Cache Service
Monitoring
The cache service exposes health endpoints, Prometheus metrics, and structured logs. Monitor it as an acceleration layer: cache failures matter, but origin availability remains the correctness boundary.
Health Endpoints
| Endpoint | Use |
|---|---|
/v1/health/live | Liveness. Returns ok when the process is running. |
/v1/health | Readiness. Returns ok when the service can reach origin. |
/health/live | Compatibility alias. |
/health | Compatibility alias. |
Use liveness for restarts. Use readiness for load-balancer rotation.
Prometheus
Scrape:
scrape_configs:
- job_name: crab-cache
static_configs:
- targets: ["crab-cache.example.com:8443"]

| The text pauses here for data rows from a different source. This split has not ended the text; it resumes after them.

With r2SCAN, we obtain for silicon-site gold in 3C-carborundum (F-43m) (neutral defect with 3 unpaired electrons) a gold–carbon distance for the 4 closest carbon neighbors of 2.13 Å and an Au–C bond-stretching stiffness for each of the 4 C atoms closest to Au of 6.2 eV/Å².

DFT results

When ordered Hf0.5Zr0.5S0.5Se1.5 [P-3m1] is calculated with HSE06+D3(BJ), the calculated largest gap near EF is 0.970 eV and the calculated ε(lowest unoccupied) − ε(highest occupied) is 0.970 eV. We ran r2SCAN0 on ordered Hg0.25Zn0.75S [Pm] and found that its calculated largest gap near EF is 3.137 eV and its calculated ε(lowest unoccupied) − ε(highest occupied) is 3.137 eV. When a neutral V(W) center in InWO4F [C2/m] (42-atom cell) is calculated with DD-r2SCANH, the calculated largest gap near EF is 5.344 eV, the calculated ε(lowest unoccupied) − ε(highest occupied) is 5.344 eV, the total spin magnetic moment of the cell is 6 Bohr magnetons and the largest atomic spin magnetic moment is 1.652 Bohr magnetons. We ran SCAN+rVV10 on BaBi2O6 (barium bismuth oxide) [Fddd] and found that its calculated largest gap near EF is 1.489 eV and its calculated ε(lowest unoccupied) − ε(highest occupied) is 1.489 eV. As measured, BaBi2O6 (P-31m) has an optical gap of 1.93 eV (diffuse reflectance). When Fe substituting for Cu in chalcopyrite CuBSe2 [I-42d] (1 in 8) is calculated with r2SCAN, the calculated largest gap near EF is 1.117 eV and the calculated ε(lowest unoccupied) − ε(highest occupied) is 1.117 eV. We ran DD-r2SCANH on Ga2Te5 (gallium telluride) [I4/m] and found that its calculated largest gap near EF is 1.594 eV and its calculated ε(lowest unoccupied) − ε(highest occupied) is 1.594 eV. In the lab, Ga2Te5 (I4/m) shows a smallest direct gap of 1.36 eV (film, optical absorption corrected for scattering). When ordered Ga0.5Al2.5N2P [Cm] is calculated with BLYP, the calculated largest gap near EF is 0.506 eV and the calculated ε(lowest unoccupied) − ε(highest occupied) is 0.506 eV. When an In(Cd) center in CdF2 (cadmium fluoride) [P4_2/mnm] (1 in 8) is calculated with vdW-DF2, the calculated largest gap near EF is 2.600 eV and the calculated ε(lowest unoccupied) − ε(highest occupied) is 0.000 eV. In experiments on undoped CdF2 (Fm-3m), the band gap is 8.0 eV (approximate).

r2SCAN meta-GGA gives Y6CO2N2 [C2/m] an average net Bader charge per Y atom of 1.71 e, an average net Bader charge per C atom of -2.37 e, an average net Bader charge per O atom of -1.55 e and an average net Bader charge per N atom of -2.05 e.
r2SCAN+U gives SrV$_{2}$(P$_{2}$O$_{7}$)$_{2}$ [P$\bar{1}$] an electron band mass of 21.00 mₑ.
GW (G₀W₀@HSE06) predicts that BeGeSb2 [I-42d] has a calculated smallest valence-to-conduction band separation at the same k-point of 1.15 eV, a Z(VBM) of 0.79 and a spectral weight of the quasiparticle peak at the CBM of 0.80.
r2SCAN meta-GGA predicts that La$_{2}$Au$_{4}$Zn$_{3}$In [P$\bar{4}$m2] has a bare intraband plasma frequency ħω_p of 4.35 eV, a lowest principal unscreened plasma frequency of 3.34 eV, a lowest plasmon energy ħω_pl of 11.04 eV, a negative of the ratio of the real to the imaginary part of the permittivity at 633 nm of 0.79, a total solar absorptance of an opaque surface of 33 % and a luminous transmittance of a 10 nm thick film of 37 %.
r2SCAN meta-GGA gives Mg$_{2}$ZrZn$_{4}$ [Immm] an orbital-resolved DOS at E$_{F}$ for Zr 4d (eV⁻¹ per Zr atom) of 1.33 and an orbital-resolved DOS at E$_{F}$ for Zn 3d (eV⁻¹ per Zn atom) of 0.009.
r2SCAN meta-GGA predicts that Y4Ti3SnO14 [R-3m] has an electron band mass of 2.20 mₑ.
r2SCAN meta-GGA gives ScHf$_{3}$Ru$_{4}$ [Pmmm] a Re(ε) at 633 nm of 4.9 and an Im(ε) at 633 nm of 24.
r2SCAN meta-GGA gives AgZn$_{4}$Ga$_{5}$ [C2/m] a Drude plasma frequency of 7.34 eV, a √⟨v_F²⟩ of 10.8 ×10⁵ m/s, a ρ$_{0λ}$ product of 10.7 ×10⁻¹⁶ Ω m², a ħω_p,min of 6.26 eV, a maximum plasma energy ħω_p of 8.93 eV and a product of resistivity and electron mean free path along the most favourable axis of 7.80 ×10⁻¹⁶ Ω m².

First-principles data

- Al5Ga7C3 (space group P1): PBEsol density of states within about 0.4 eV of the Fermi level 0.268 states/eV per atom
- hexagonal La<sub>2</sub>O<sub>3</sub> (space group No. 164), neutral O vacancy (V<sub>O</sub>) (4-fold site), calculated in a cell of 30 atoms: HSE06 calculated widest gap near the Fermi level 3.901 eV, calculated gap between filled and empty levels 1.145 eV; vs experiment: undoped La2O3 (hexagonal, P-3m1): band gap 5.8 eV
- Li6CoCl8 (space group I4/mmm), Zn substituting for Li, 1 in 12: PBEsol (remark: doubtful) substitution energy 1.99 eV
- PtSnMoSe<sub>6</sub> (space group No. 146), two-dimensional structure, 1 ML: PET-OMAD-S (machine-learned potential) (remark: doubtful: it includes the strain energy of another functional's geometry) formation energy -0.28 eV/atom
- Al<sub>2</sub>O<sub>3</sub> (space group No. 148), neutral O interstitial (O<sub>i</sub>), supercell size: 40 atoms, chemical potential limit: O-rich: PBEsol formation energy 3.12 eV
- BiVSe<sub>4</sub> (space group No. 10), two-dimensional structure, 1 ML: PBE+D3(BJ) (remark: doubtful: the cell's symmetry or starting geometry may have kept it from a lower structure) formation energy -0.24 eV/atom
- WTe<sub>2</sub>, Nb substitutional on W (Nb<sub>W</sub>) in a sheet, dopant: Nb, 8.33%: PBEsol work function 4.49 eV
- zinc-blende GaP (space group F-43m), (110) surface, 5.8 Å film: HSE06@PBE electron affinity 4.71 eV; vs experiment: electron affinity 3.74 eV ((110) face, photoemission ionisation energy less the band gap)
- Ag<sub>3</sub>AuIn<sub>4</sub>N<sub>4</sub>I<sub>4</sub> (space group No. 5): PET-MAD-S 1.6 (machine-learned potential) volume 24.2 Å³/atom
- graphite (C) (space group No. 194), neutral lattice vacancy (V<sub>C</sub>) (site 1 of 2), calculated in a cell of 48 atoms: SCC-DFTB+LJ (tight binding) (remark: doubtful: the moment doesn't fit the electron count, so bands are partly filled on this k-mesh) net spin moment of the cell 2.121 μB, largest spin moment on one atom 0.517 μB
- FeCo<sub>2</sub>B (space group No. 62), Mn substitutional on Fe (Mn<sub>Fe</sub>), dopant: Mn, 12.5%: PBEsol density of states within about 0.4 eV of the Fermi level 0.943 states/eV per atom, spin polarisation near the Fermi level -46.50 %, net spin moment of the cell 36.07 μB, largest spin moment on one atom 2.638 μB
- Au<sub>2</sub>O<sub>3</sub> (space group No. 43), neutral O vacancy (V<sub>O</sub>) (2-fold site), supercell size: 30 atoms, chemical potential limit: Au-rich: AM05 (remark: doubtful: it includes the strain energy of another functional's geometry) formation energy 0.69 eV
- γ-LiAlO<sub>2</sub>, (001) surface plane, 7.8 Å thick film: PBE calculated smallest direct gap 3.782 eV
- WSiC<sub>2</sub> (space group No. 156), In substitutional on W (In<sub>W</sub>) (site 2 of 2), dopant: In, 25%: r2SCAN density of states within about 0.4 eV of the Fermi level 0.275 states/eV per atom
- TaAl<sub>3</sub>, film with its surfaces parallel to the (100) planes, approx. thickness 8 Å, Ga instead of the outermost Al: PBEsol density of states within about 0.2 eV of the Fermi level 0.570 states/eV per atom
- ordered Mg<sub>0.5</sub>Zn<sub>0.5</sub>Se (space group No. 156), As substitutional on Se (As<sub>Se</sub>) (next to 1 Mg and 3 Zn), site fraction 1/18: r2SCAN lattice constant a 4.092 Å, lattice constant c 6.771 Å, mean distance from the doped site to its 4 nearest neighbours 2.492 Å, change in volume per atom 0.092 %
- TaWS<sub>4</sub> (space group No. 187), neutral W vacancy (V<sub>W</sub>), calculated in a cell of 24 atoms: r²SCAN+rVV10 density of states within about 0.4 eV of the Fermi level 0.607 states/eV per atom
- Sb<sub>2</sub>SSeI<sub>2</sub> (space group No. 31), Si substitutional on Sb (Si<sub>Sb</sub>) (5-fold site), site fraction 1/8: HSEsol (remark: doubtful) calculated widest gap near the Fermi level 0.881 eV
- AlN, (11-20) surface plane, 6.2 Å thick film: PBEsol ionization energy 5.91 eV; vs experiment: AlN (P63mc): ionisation energy 9.5 eV (air-exposed epitaxial film, unchanged after sputter and anneal, synchrotron ARUPS)
- rock-salt YP (space group Fm-3m), Zr substituting for Y, 6.25% Zr: PBEsol density of states within about 0.4 eV of the Fermi level 0.138 states/eV per atom
- HfO2 (space group P42/nmc), (100) surface, 10.8 Å film: LDA (remark: doubtful: it includes the strain energy of another functional's geometry) surface energy 1.47 J/m2
- NaNbO3 (space group R3m): MACE-MPA-0 (machine-learned potential) volume 13.1 Å³/atom; vs experiment: NaNbO3 (Pbcm): volume 11.89 Å³/atom (diffraction)
- MgAl<sub>2</sub>H<sub>8</sub> (space group No. 164), two-dimensional structure, 1 ML: r²SCAN+D3(BJ) calculated smallest direct gap 5.506 eV
- ZrSiC<sub>2</sub> (space group No. 160), (11-20) surface plane, 6.6 Å thick film: PBEsol (remark: doubtful: it includes the strain energy of another functional's geometry) surface energy 1.65 J/m2
- ordered MgGa<sub>0.5</sub>Al<sub>1.5</sub>O<sub>4</sub> (space group No. 166), neutral Ga-on-Mg antisite (Ga<sub>Mg</sub>), calculated in a cell of 28 atoms: PBEsol (remark: doubtful) net spin moment of the cell 0.152 μB, largest spin moment on one atom 0.019 μB
- InScO3 (space group C2/m), (001) surface, 13.1 Å film: AM05 electron affinity 3.63 eV
- Ag5Al (space group P2/m): PBE mean distance from Ag to its 12 nearest neighbours 2.917 Å
- CuPt-ordered InP<sub>0.5</sub>As<sub>0.5</sub>, Sn substitutional on In (Sn<sub>In</sub>) (next to 3 As and 1 P), site fraction 1/14: PET-OMat-S (machine-learned potential) substitution energy 0.38 eV
- Ga2AlSb3 (space group P3m1), (11-20) surface, 4.4 Å film: PBE ionization energy 4.92 eV
- KYF4 (space group R-3m), (11-20) surface, 4.0 Å film: HSE06@PBE ionization energy 9.62 eV
- GaSc<sub>3</sub>O<sub>6</sub> (space group No. 148), neutral Sc vacancy (V<sub>Sc</sub>) (site 1 of 2), 40-site supercell, all Δμ = 0 relative to the elemental phases: r²SCAN+D3(BJ)-ATM (remark: doubtful: it includes the strain energy of another functional's geometry) formation energy 15.21 eV
- GaAlBAs<sub>3</sub> (space group No. 156), In substitutional on Ga (In<sub>Ga</sub>), site fraction 1/9: r2SCAN lattice constant a 3.819 Å, lattice constant c 9.500 Å, mean distance from the doped site to its 4 nearest neighbours 2.540 Å, change in volume per atom 0.993 %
optPBE-vdW run on MoNi3 [P6_3/mmc, #194], rhenium at the molybdenum position (Re_Mo), 1 out of 6 (remark: doubtful: it includes the strain energy of another functional's geometry) finished: substitution energy = 0.51 eV
r²SCAN run on CaMg2Au2 [I4/mmm], In substituting for Mg, 1 in 10 finished: substitution energy = 0.12 eV
SCAN run on YbBr2 [Pbcn], Lu substituting for Yb, 1 in 8 (remark: doubtful: it includes the strain energy of another functional's geometry) finished: substitution energy = 3.20 eV
vdW-DF2 run on CaPb4S5 [I4/m, #87], aluminum at the lead position (Al_Pb), 1 out of 12 finished: substitution energy = 0.36 eV
GGA-PBEsol run on zeta′-Au5Sn, iridium at the gold position (Ir_Au) (next to 10 Au and 2 Sn), 1 out of 20 (remark: doubtful) finished: substitution energy = 1.08 eV
WC run on Mg2Rh3In [P4/mmm, #123], tin at the indium position (Sn_In), 1 out of 4 (remark: doubtful: it includes the strain energy of another functional's geometry) finished: substitution energy = -0.52 eV
OFR2 run on LaInPo2 [Amm2, #38], thallium at the indium position (Tl_In), 1 out of 6 (remark: doubtful: it includes the strain energy of another functional's geometry) finished: substitution energy = 0.10 eV
N12 run on V3Ga2C [P4132], Si substituting for Ga, 1 in 8 (remark: doubtful: it includes the strain energy of another functional's geometry) finished: substitution energy = -0.33 eV
GGA-PBEsol run on CaMgAgGa [F-43m], Cd substituting for Ag, 1 in 8 finished: substitution energy = -0.10 eV
WC run on Ba3LaSn2O9 [P-3m1, #164], aluminum at the tin position (Al_Sn), 1 out of 4 (remark: doubtful: it includes the strain energy of another functional's geometry) finished: substitution energy = -1.78 eV
GGA-PBEsol run on GaS [R-3m], Mo substituting for S, 1 in 14 (remark: doubtful: it includes the strain energy of another functional's geometry) finished: substitution energy = 5.39 eV
r²SCAN run on NiAs-type aluminum phosphide, magnesium at the aluminum position (Mg_Al), 1 out of 18 finished: substitution energy = 0.16 eV
HSE run on Sr2CoPdN [P4/mmm, #123], potassium at the strontium position (K_Sr), 1 out of 12 finished: substitution energy = 1.68 eV
GGA-PBEsol run on Sc6PtSn2 [P31m, #157], gallium at the tin position (Ga_Sn), 1 out of 12 finished: substitution energy = 0.52 eV
HSE run on La3Ir8In [R3m, #160], germanium at the indium position (Ge_In), 1 out of 4 finished: substitution energy = 0.09 eV
MACE-MPA-0 (machine-learned potential) run on TlSbSe2 [P1, #1], sulfur at the selenium position (S_Se) (site 2 of 4), 1 out of 24 finished: substitution energy = 0.10 eV
HSE run on delta-Al3Ni2, platinum at the aluminum position (Pt_Al) (6-fold site), 1 out of 18 (remark: doubtful: it includes the strain energy of another functional's geometry) finished: substitution energy = 1.43 eV
MS-PBEl run on Pt3Sn2 [Cmcm, #63], cadmium at the tin position (Cd_Sn) (7-fold site), 1 out of 12 (remark: doubtful: it includes the strain energy of another functional's geometry) finished: substitution energy = 1.35 eV
r2SCAN+rVV10 run on ScNiCu [I4mm, #107], platinum at the copper position (Pt_Cu), 1 out of 9 finished: substitution energy = -1.30 eV
GGA-PBEsol run on ZrTe [P-6m2], Ag substituting for Zr, 1 in 18 finished: substitution energy = 2.95 eV
HSE run on Mg4HfSnO8 [F-43m, #216], antimony at the tin position (Sb_Sn), 1 out of 4 (remark: doubtful: it includes the strain energy of another functional's geometry) finished: substitution energy = 1.82 eV
MACE-MPA-0 (machine-learned potential) run on CuFeBr3I [P1, #1], sulfur at the bromine position (S_Br) (site 2 of 3), 1 out of 12 finished: substitution energy = 1.10 eV
DFT-LDA run on GeBi2Te4 [R-3m, #166], sulfur at the tellurium position (S_Te) (3-fold site), 1 out of 16 (remark: doubtful: it includes the strain energy of another functional's geometry) finished: substitution energy = -0.26 eV
MACE-MPA-0 (machine-learned potential) run on gamma-Nb4N3, tantalum at the niobium position (Ta_Nb) (5-fold site), 1 out of 20 finished: substitution energy = -0.06 eV
DFT-LDA run on Sc3InGaN5 [R3m, #160], tin at the indium position (Sn_In), 1 out of 4 (remark: doubtful: it includes the strain energy of another functional's geometry) finished: substitution energy = 0.22 eV
GGA-PBEsol run on Zr2CoZn [P4/mmm, #123], niobium at the zirconium position (Nb_Zr), 1 out of 16 finished: substitution energy = 0.69 eV
SevenNet-0 (machine-learned potential) run on WPt12Al3 [P4/mmm, #123], mercury at the aluminum position (Hg_Al) (site 1 of 2), 1 out of 6 finished: substitution energy = 3.22 eV
r2SCAN+rVV10 run on MnBi2S4 [P-1, #2], antimony at the manganese position (Sb_Mn) (site 2 of 2), 1 out of 4 (remark: not the ground state; doubtful: it includes the strain energy of another functional's geometry) finished: substitution energy = 2.73 eV
SevenNet-l3i5 (machine-learned potential) run on Mg2Zn2STe3 [Pm, #6], phosphorus at the sulfur position (P_S), 1 out of 4 finished: substitution energy = 1.37 eV
PET-OMat-S (machine-learned potential) run on Mg3Pd4In2 [P-3m1, #164], tin at the indium position (Sn_In), 1 out of 8 finished: substitution energy = -0.04 eV
DFT-LDA run on ScRu4Sn3 [I4/mmm], Al substituting for Sn (site 2 of 2), 1 in 12 (remark: doubtful: it includes the strain energy of another functional's geometry) finished: substitution energy = -0.79 eV
PET-OMat-S+D3(BJ) (machine-learned potential) run on 2H-tungsten diselenide, nickel at the tungsten position (Ni_W), 1 out of 18 finished: substitution energy = 2.77 eV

metrics_path: /v1/metricsImportant metrics:
| Metric | Meaning |
|---|---|
cache_hit_total | Cache hits by object type. |
cache_miss_total | Cache misses by object type. |
cache_bytes_served | Bytes served to clients, split by hit and miss. |
cache_bytes_stored | Current cache size. |
origin_fetch_total | Misses that required origin reads. |
origin_fetch_bytes | Bytes fetched from origin. |
push_warming_total | Successful push-warming writes. |
dedup_query_total | Dedup query count. |
dedup_chunks_known | Chunks reported as already known. |
dedup_chunks_unknown | Chunks reported as unknown. |
cache_eviction_total | Evicted objects by type. |
Useful Dashboard Panels
Track:
- Cache hit rate.
- Bytes served from cache versus origin.
- Cache utilization versus configured budget.
- Origin fetch latency.
- Push warming rate.
- Dedup known/unknown ratio.
- 4xx and 5xx response rate.
Example Queries
Cache hit rate:
sum(rate(cache_hit_total[5m])) /
(sum(rate(cache_hit_total[5m])) + sum(rate(cache_miss_total[5m])))Bytes served from cache:
sum(rate(cache_bytes_served{hit="true"}[1h]))Dedup ratio:
sum(rate(dedup_chunks_known[5m])) /
(sum(rate(dedup_chunks_known[5m])) + sum(rate(dedup_chunks_unknown[5m])))Alerts
Recommended alerts:
| Alert | Condition |
|---|---|
| Cache down | Prometheus cannot scrape the service. |
| Origin unreachable | Readiness fails for several minutes. |
| Hit rate low | Hit rate remains low after the cache should be warm. |
| Cache near full | Cache usage exceeds the planned high-water point. |
| Origin latency high | Origin miss path becomes slow. |
| Auth failures spike | 401 or 403 rate increases unexpectedly. |
Do not page on a low hit rate immediately after a new deployment or after replacing the cache volume. The cache needs time to warm.
Logs
Use JSON logs in production:
[logging]
format = "json"
level = "info"Use logs to answer:
- Are clients reaching the service?
- Are requests hitting cache or falling through to origin?
- Are push-warming requests arriving?
- Are auth failures caused by missing credentials or policy denial?